My taste differs a bit from whatever criteria was used to compile this book. I have a higher tolerance for sap than most and I still found a lot of these poems intolerably sappy. I would have preferred a much larger collection of "Nature" poems; could have happily done without half of the "Memory and Grief" section; I would have replaced "Home and Mother" with a less sappy "Domestic Pleasures" section; and I protest the lack of Carl Sandburg and Robert Frost. Now I think on it, I keenly missed my childhood favorites -- I would have liked to have a "Children's Section" with a few from R.L. Stevenson's A Child's Garden of Verses and something from A.A. Milne and Christina Rosetti's "Who Has Seen the Wind" (and maybe a few Rosetti shorties), along with something from Christopher Morley ("Animal Crackers," "Song for a Little House," or maybe "Moon-sheep"). But those are more observations than complaints; no collection this broad will include everything or please everybody.
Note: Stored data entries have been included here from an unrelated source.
ordered In0.5Ga0.5Sb [P3m1, No. 156]; PET-MAD-S 1.6 (machine-learned potential); shear modulus (Hill average): 24.47 GPa; Young's modulus (Hill average): 62.02 GPa; elastic constant C11: 79.36 GPa; elastic constant C12: 30.14 GPa; elastic constant C13: 21.40 GPa; elastic constant C33: 95.58 GPa
Al2InP3 [P3m1, No. 156]; PBE; shear modulus (Hill average): 40.69 GPa; Young's modulus (Hill average): 103.2 GPa; elastic constant C11: 135.5 GPa; elastic constant C12: 47.10 GPa; elastic constant C13: 39.07 GPa
CaB6 [Pm-3m]; r2SCAN; shear modulus (Hill average): 92.05 GPa; Young's modulus (Hill average): 230.5 GPa; elastic constant C11: 451.6 GPa; elastic constant C12: 6.43 GPa; elastic constant C44: 46.05 GPa; Poisson's ratio (Hill average): 0.252; vs measured: Young's modulus = 451 GPa (298 K)
B20 CoGe; PET-OMAD-S (machine-learned potential); shear modulus (Hill average): 82.63 GPa; Young's modulus (Hill average): 213.9 GPa; elastic constant C11: 266.1 GPa; elastic constant C12: 127.4 GPa; elastic constant C44: 92.85 GPa; Poisson's ratio (Hill average): 0.295
S2Se4Zr3 [C2/m, No. 12]; PBE+D3(BJ); shear modulus (Hill average): 26.52 GPa; Young's modulus (Hill average): 64.09 GPa; Poisson's ratio (Hill average): 0.208
PSbSiZn [I212121, No. 24]; SevenNet-l3i5 (machine-learned potential); shear modulus (Hill average): 26.68 GPa; Young's modulus (Hill average): 70.09 GPa
BaMnPd2 [P4/mmm, No. 123]; SevenNet-l3i5 (machine-learned potential); shear modulus (Hill average): 17.51 GPa; Young's modulus (Hill average): 47.76 GPa; elastic constant C11: 57.83 GPa; elastic constant C12: 49.62 GPa; elastic constant C13: 56.44 GPa; elastic constant C33: 131.3 GPa
Cl8ScV [P2, No. 3]; SevenNet-l3i5+D3(BJ) (machine-learned potential); shear modulus (Hill average): 5.17 GPa; Young's modulus (Hill average): 13.48 GPa
GeNbO4 [I-4m2, No. 119]; PET-OMAD-S (machine-learned potential); shear modulus (Hill average): 48.37 GPa; Young's modulus (Hill average): 130.2 GPa; elastic constant C11: 255.9 GPa; elastic constant C12: 75.54 GPa; elastic constant C13: 101.2 GPa; elastic constant C33: 200.9 GPa
AsTa [I41md, No. 109]; PBEsol; shear modulus (Hill average): 95.95 GPa; Young's modulus (Hill average): 246.6 GPa; elastic constant C11: 304.9 GPa; elastic constant C12: 170.1 GPa; elastic constant C13: 133.6 GPa; elastic constant C33: 253.7 GPa
WO3 [Pm-3m]; WC; shear modulus (Hill average): 131.3 GPa; Young's modulus (Hill average): 334.1 GPa; elastic constant C11: 642.1 GPa; elastic constant C12: 46.05 GPa; elastic constant C44: 70.23 GPa
CuNaS3Th [Cmcm, No. 63]; SevenNet-0 (machine-learned potential); shear modulus (Hill average): 13.46 GPa; Young's modulus (Hill average): 35.76 GPa; Poisson's ratio (Hill average): 0.328; longitudinal speed of sound in a polycrystal: 3.245 km/s; transverse speed of sound in a polycrystal: 1.640 km/s; elastic Debye temperature: 192.7 K
AgAlSSe [I212121, No. 24]; PBE; shear modulus (Hill average): 18.62 GPa; Young's modulus (Hill average): 50.37 GPa; Poisson's ratio (Hill average): 0.353; longitudinal speed of sound in a polycrystal: 4.332 km/s; transverse speed of sound in a polycrystal: 2.066 km/s
Ca2TiRuO6 [P4/mmm]; MACE-MPA-0 (machine-learned potential); shear modulus (Hill average): 68.53 GPa; Young's modulus (Hill average): 182.0 GPa; elastic constant C11: 260.5 GPa; elastic constant C12: 147.1 GPa; elastic constant C13: 119.7 GPa; elastic constant C33: 294.3 GPa
ScNbO4 [P21/c]; PET-OMat-S (machine-learned potential); shear modulus (Hill average): 92.99 GPa; Young's modulus (Hill average): 240.1 GPa
Ta2Al3C4 [P63/mmc]; MACE-MPA-0 (machine-learned potential); shear modulus (Hill average): 125.4 GPa; Young's modulus (Hill average): 319.6 GPa; elastic constant C11: 455.3 GPa; elastic constant C12: 187.9 GPa; elastic constant C13: 145.5 GPa; elastic constant C33: 309.2 GPa
Ga2InP3 [P63mc, No. 186]; PBE; shear modulus (Hill average): 41.59 GPa; Young's modulus (Hill average): 103.8 GPa; elastic constant C11: 126.7 GPa; elastic constant C12: 43.23 GPa; elastic constant C13: 30.59 GPa
Pb2TiRuO6 [P4/mmm]; PET-OMat-S (machine-learned potential); shear modulus (Hill average): 69.77 GPa; Young's modulus (Hill average): 183.8 GPa; elastic constant C11: 255.0 GPa; elastic constant C12: 135.1 GPa; elastic constant C13: 113.6 GPa; elastic constant C33: 270.9 GPa
villiaumite (FNa); PBEsol; shear modulus (Hill average): 31.99 GPa; Young's modulus (Hill average): 78.98 GPa; elastic constant C11: 105.0 GPa; elastic constant C12: 21.88 GPa; elastic constant C44: 26.82 GPa; vs measured: shear modulus = 31.2 GPa (isotropic average of measured elastic constants), Young's modulus = 77 GPa (cubic, polycrystal, 293 K), C11 = 97 GPa (cubic, single crystal, 298 K), C12 = 22.9 GPa (4.2 K), C44 = 28.1 GPa (rocksalt)
Sr5OSe4 [I4/mmm]; MACE-MPA-0 (machine-learned potential); shear modulus (Hill average): 29.74 GPa; Young's modulus (Hill average): 73.57 GPa; elastic constant C11: 82.10 GPa; elastic constant C12: 32.79 GPa; elastic constant C13: 20.16 GPa; elastic constant C33: 109.8 GPa
K6NbAsSe8 [R3]; PET-MAD-S 1.6 (machine-learned potential); shear modulus (Hill average): 5.99 GPa; Young's modulus (Hill average): 16.05 GPa; elastic constant C11: 23.01 GPa; elastic constant C12: 15.48 GPa; elastic constant C13: 11.31 GPa; elastic constant C33: 28.04 GPa
CdHgZnTe3 [P3m1]; PET-OMAD-S (machine-learned potential); shear modulus (Hill average): 15.35 GPa; Young's modulus (Hill average): 41.14 GPa; elastic constant C11: 65.58 GPa; elastic constant C12: 32.00 GPa; elastic constant C13: 28.19 GPa; elastic constant C33: 78.08 GPa
cubic BaO3Sn [Pm-3m, No. 221]; MACE-MPA-0 (machine-learned potential); shear modulus (Hill average): 83.01 GPa; Young's modulus (Hill average): 206.1 GPa; elastic constant C11: 246.6 GPa; elastic constant C12: 76.04 GPa; elastic constant C44: 81.51 GPa; Poisson's ratio (Hill average): 0.241; vs measured: shear modulus = 99.9 GPa (ceramic, 298 K, 95% dense), Young's modulus = 244 GPa (cubic, ceramic, 298 K, about 95% dense), Poisson's ratio = 0.22 (cubic, ceramic)
GeOP2Si [P21, No. 4]; SevenNet-l3i5 (machine-learned potential); shear modulus (Hill average): 21.10 GPa; Young's modulus (Hill average): 48.95 GPa; Poisson's ratio (Hill average): 0.160; longitudinal speed of sound in a polycrystal: 4.009 km/s; transverse speed of sound in a polycrystal: 2.551 km/s; elastic Debye temperature: 316.9 K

My only real complaint about it is that this book has response poems to poems it doesn't include. For example, it has "A Parody on A Psalm of Life" but it doesn't include Longfellow's "A Psalm of Life," even though many phrases from Longfellow's poem ("Art is long, and time is fleeting," "Footprints on the sands of time," "Let us, then, be up and doing") are still referenced today, while the other has been forgotten (and is forgettable, IMHO -- Longfellow's poem may be annoyingly upbeat, but it's well-written for all of that). Granted, when the collection gives me a response poem I can generally track down the poem it's responding to on the Internet, but that is not always convenient now and wasn't an option when the book was first printed.